→ **TASK STATEMENT**
Your task is to copy every line of the records below that contains "volume".

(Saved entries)
╭──
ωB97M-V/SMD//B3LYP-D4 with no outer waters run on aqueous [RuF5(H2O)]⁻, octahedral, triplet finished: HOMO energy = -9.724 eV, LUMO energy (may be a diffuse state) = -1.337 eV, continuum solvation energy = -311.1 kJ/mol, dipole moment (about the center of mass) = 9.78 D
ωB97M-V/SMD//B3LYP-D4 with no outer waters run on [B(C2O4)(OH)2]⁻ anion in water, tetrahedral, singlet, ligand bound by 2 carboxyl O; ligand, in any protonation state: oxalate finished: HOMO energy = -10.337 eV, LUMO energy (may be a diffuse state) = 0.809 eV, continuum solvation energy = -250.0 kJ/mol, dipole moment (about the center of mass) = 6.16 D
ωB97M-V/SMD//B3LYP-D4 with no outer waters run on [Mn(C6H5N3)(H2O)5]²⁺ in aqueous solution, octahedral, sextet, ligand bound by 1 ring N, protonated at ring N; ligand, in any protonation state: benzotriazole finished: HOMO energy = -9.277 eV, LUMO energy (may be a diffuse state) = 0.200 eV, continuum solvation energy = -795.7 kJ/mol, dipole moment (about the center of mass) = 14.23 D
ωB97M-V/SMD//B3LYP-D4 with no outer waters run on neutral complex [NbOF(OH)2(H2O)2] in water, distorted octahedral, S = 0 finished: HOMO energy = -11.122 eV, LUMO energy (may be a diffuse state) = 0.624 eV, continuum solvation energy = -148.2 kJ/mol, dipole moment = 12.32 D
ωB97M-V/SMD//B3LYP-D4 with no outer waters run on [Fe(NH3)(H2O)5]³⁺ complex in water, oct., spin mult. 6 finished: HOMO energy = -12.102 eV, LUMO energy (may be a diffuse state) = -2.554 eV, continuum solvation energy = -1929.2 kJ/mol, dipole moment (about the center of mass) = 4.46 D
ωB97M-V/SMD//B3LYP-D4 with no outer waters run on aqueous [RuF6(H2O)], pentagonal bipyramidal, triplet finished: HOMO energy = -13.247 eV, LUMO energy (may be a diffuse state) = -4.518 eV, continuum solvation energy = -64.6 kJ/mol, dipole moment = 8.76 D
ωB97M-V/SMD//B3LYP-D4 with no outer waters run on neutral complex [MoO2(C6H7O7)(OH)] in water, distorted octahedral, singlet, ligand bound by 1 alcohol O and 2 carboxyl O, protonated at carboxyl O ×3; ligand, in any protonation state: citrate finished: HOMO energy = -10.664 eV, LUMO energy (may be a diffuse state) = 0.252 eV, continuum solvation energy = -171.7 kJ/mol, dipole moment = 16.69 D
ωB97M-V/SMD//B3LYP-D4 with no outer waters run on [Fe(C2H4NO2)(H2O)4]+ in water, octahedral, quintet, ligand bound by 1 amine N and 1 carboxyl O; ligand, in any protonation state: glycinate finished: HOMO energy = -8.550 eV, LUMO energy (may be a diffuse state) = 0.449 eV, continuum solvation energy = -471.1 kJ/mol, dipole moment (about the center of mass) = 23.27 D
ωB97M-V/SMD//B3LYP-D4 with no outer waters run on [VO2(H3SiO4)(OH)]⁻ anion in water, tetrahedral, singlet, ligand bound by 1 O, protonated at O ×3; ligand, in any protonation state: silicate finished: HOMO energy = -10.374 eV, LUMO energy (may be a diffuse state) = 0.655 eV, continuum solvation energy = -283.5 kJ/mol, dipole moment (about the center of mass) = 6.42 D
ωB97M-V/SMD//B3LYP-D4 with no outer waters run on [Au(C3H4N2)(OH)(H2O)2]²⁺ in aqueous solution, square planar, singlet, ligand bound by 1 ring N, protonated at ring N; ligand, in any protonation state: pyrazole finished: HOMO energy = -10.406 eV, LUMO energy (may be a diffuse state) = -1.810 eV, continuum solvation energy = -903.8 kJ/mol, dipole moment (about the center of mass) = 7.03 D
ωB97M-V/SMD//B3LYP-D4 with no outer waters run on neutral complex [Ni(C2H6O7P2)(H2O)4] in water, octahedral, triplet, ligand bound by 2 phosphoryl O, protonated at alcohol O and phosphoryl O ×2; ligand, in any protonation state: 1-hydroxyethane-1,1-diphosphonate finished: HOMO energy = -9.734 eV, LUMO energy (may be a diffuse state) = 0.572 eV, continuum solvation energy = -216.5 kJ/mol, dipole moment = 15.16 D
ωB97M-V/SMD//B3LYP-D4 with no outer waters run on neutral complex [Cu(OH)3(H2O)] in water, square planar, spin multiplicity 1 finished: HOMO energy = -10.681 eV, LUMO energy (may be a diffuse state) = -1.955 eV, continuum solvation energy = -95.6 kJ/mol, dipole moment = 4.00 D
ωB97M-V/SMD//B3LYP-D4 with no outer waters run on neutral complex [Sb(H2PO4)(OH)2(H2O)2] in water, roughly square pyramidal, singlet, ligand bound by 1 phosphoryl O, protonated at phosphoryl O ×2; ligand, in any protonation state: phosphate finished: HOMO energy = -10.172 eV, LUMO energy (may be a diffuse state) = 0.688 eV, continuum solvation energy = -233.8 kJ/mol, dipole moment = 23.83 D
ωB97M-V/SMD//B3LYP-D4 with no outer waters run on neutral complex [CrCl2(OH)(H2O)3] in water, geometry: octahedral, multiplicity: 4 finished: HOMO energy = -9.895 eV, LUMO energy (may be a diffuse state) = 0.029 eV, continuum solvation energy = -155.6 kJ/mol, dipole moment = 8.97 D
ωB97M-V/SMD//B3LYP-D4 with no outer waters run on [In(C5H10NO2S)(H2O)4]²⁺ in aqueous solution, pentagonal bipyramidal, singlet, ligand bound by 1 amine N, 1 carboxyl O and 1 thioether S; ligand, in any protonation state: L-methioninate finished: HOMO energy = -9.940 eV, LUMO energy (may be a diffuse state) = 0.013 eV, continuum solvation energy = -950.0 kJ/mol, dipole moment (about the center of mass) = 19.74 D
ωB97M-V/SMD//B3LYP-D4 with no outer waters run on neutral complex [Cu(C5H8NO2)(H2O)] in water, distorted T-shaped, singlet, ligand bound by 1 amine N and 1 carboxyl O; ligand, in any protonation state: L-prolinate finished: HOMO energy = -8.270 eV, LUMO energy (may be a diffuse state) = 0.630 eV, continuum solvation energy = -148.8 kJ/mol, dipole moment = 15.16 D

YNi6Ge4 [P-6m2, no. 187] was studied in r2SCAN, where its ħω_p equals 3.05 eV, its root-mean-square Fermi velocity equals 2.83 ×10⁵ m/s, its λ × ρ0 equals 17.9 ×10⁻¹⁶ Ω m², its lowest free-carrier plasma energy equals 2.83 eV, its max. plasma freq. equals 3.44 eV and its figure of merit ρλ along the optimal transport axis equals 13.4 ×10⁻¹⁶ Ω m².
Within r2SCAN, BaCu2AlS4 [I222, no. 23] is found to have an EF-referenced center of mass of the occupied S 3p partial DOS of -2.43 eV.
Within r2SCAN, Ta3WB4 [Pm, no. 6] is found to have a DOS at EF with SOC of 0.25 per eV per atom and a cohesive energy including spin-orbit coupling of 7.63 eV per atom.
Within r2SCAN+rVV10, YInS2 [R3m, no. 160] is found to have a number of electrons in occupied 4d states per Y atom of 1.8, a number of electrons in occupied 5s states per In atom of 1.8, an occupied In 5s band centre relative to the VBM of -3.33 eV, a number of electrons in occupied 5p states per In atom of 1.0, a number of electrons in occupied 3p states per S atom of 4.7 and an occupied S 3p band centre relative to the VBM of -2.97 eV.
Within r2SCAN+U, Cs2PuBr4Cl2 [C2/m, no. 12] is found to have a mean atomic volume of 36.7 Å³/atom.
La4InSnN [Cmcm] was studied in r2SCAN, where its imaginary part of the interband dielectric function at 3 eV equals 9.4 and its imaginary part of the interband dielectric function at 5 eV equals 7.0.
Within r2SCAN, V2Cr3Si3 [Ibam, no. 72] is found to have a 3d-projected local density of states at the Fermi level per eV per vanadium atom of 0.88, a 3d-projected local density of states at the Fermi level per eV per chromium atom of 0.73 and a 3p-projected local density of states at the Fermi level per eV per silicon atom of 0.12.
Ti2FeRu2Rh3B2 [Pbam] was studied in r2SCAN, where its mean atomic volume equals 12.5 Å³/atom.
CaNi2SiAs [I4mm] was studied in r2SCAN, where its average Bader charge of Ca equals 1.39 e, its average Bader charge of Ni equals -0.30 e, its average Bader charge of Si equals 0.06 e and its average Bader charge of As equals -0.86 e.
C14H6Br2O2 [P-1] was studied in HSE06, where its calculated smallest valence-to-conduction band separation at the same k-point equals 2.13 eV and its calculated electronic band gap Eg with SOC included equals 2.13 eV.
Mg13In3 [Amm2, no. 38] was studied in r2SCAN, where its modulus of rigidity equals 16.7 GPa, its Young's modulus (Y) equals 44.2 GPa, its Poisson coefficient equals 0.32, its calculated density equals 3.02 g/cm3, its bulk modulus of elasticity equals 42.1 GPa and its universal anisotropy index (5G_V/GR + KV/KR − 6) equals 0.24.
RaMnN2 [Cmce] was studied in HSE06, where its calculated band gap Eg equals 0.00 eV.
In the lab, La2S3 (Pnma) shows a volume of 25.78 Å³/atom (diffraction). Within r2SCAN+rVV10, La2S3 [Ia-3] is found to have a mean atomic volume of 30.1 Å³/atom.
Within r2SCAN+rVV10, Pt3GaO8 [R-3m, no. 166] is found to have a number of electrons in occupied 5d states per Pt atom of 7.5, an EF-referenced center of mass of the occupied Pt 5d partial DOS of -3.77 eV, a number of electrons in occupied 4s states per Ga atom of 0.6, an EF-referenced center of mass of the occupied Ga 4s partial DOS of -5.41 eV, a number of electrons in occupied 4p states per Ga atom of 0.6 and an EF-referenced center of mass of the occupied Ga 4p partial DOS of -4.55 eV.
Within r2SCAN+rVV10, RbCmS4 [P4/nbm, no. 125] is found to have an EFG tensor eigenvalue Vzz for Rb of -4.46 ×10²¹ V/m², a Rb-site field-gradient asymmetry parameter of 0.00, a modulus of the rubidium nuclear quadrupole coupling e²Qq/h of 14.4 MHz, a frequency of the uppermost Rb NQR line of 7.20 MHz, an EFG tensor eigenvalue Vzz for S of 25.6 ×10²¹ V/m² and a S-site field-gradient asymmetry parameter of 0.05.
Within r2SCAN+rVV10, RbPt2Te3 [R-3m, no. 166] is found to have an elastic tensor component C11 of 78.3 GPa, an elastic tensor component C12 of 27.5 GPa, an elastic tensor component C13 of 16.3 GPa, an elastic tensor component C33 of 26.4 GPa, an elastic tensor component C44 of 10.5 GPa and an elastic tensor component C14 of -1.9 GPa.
╰──
→ **RESPONSE TO THE TASK**
Within r2SCAN+U, Cs2PuBr4Cl2 [C2/m, no. 12] is found to have a mean atomic volume of 36.7 Å³/atom.
Ti2FeRu2Rh3B2 [Pbam] was studied in r2SCAN, where its mean atomic volume equals 12.5 Å³/atom.
In the lab, La2S3 (Pnma) shows a volume of 25.78 Å³/atom (diffraction). Within r2SCAN+rVV10, La2S3 [Ia-3] is found to have a mean atomic volume of 30.1 Å³/atom.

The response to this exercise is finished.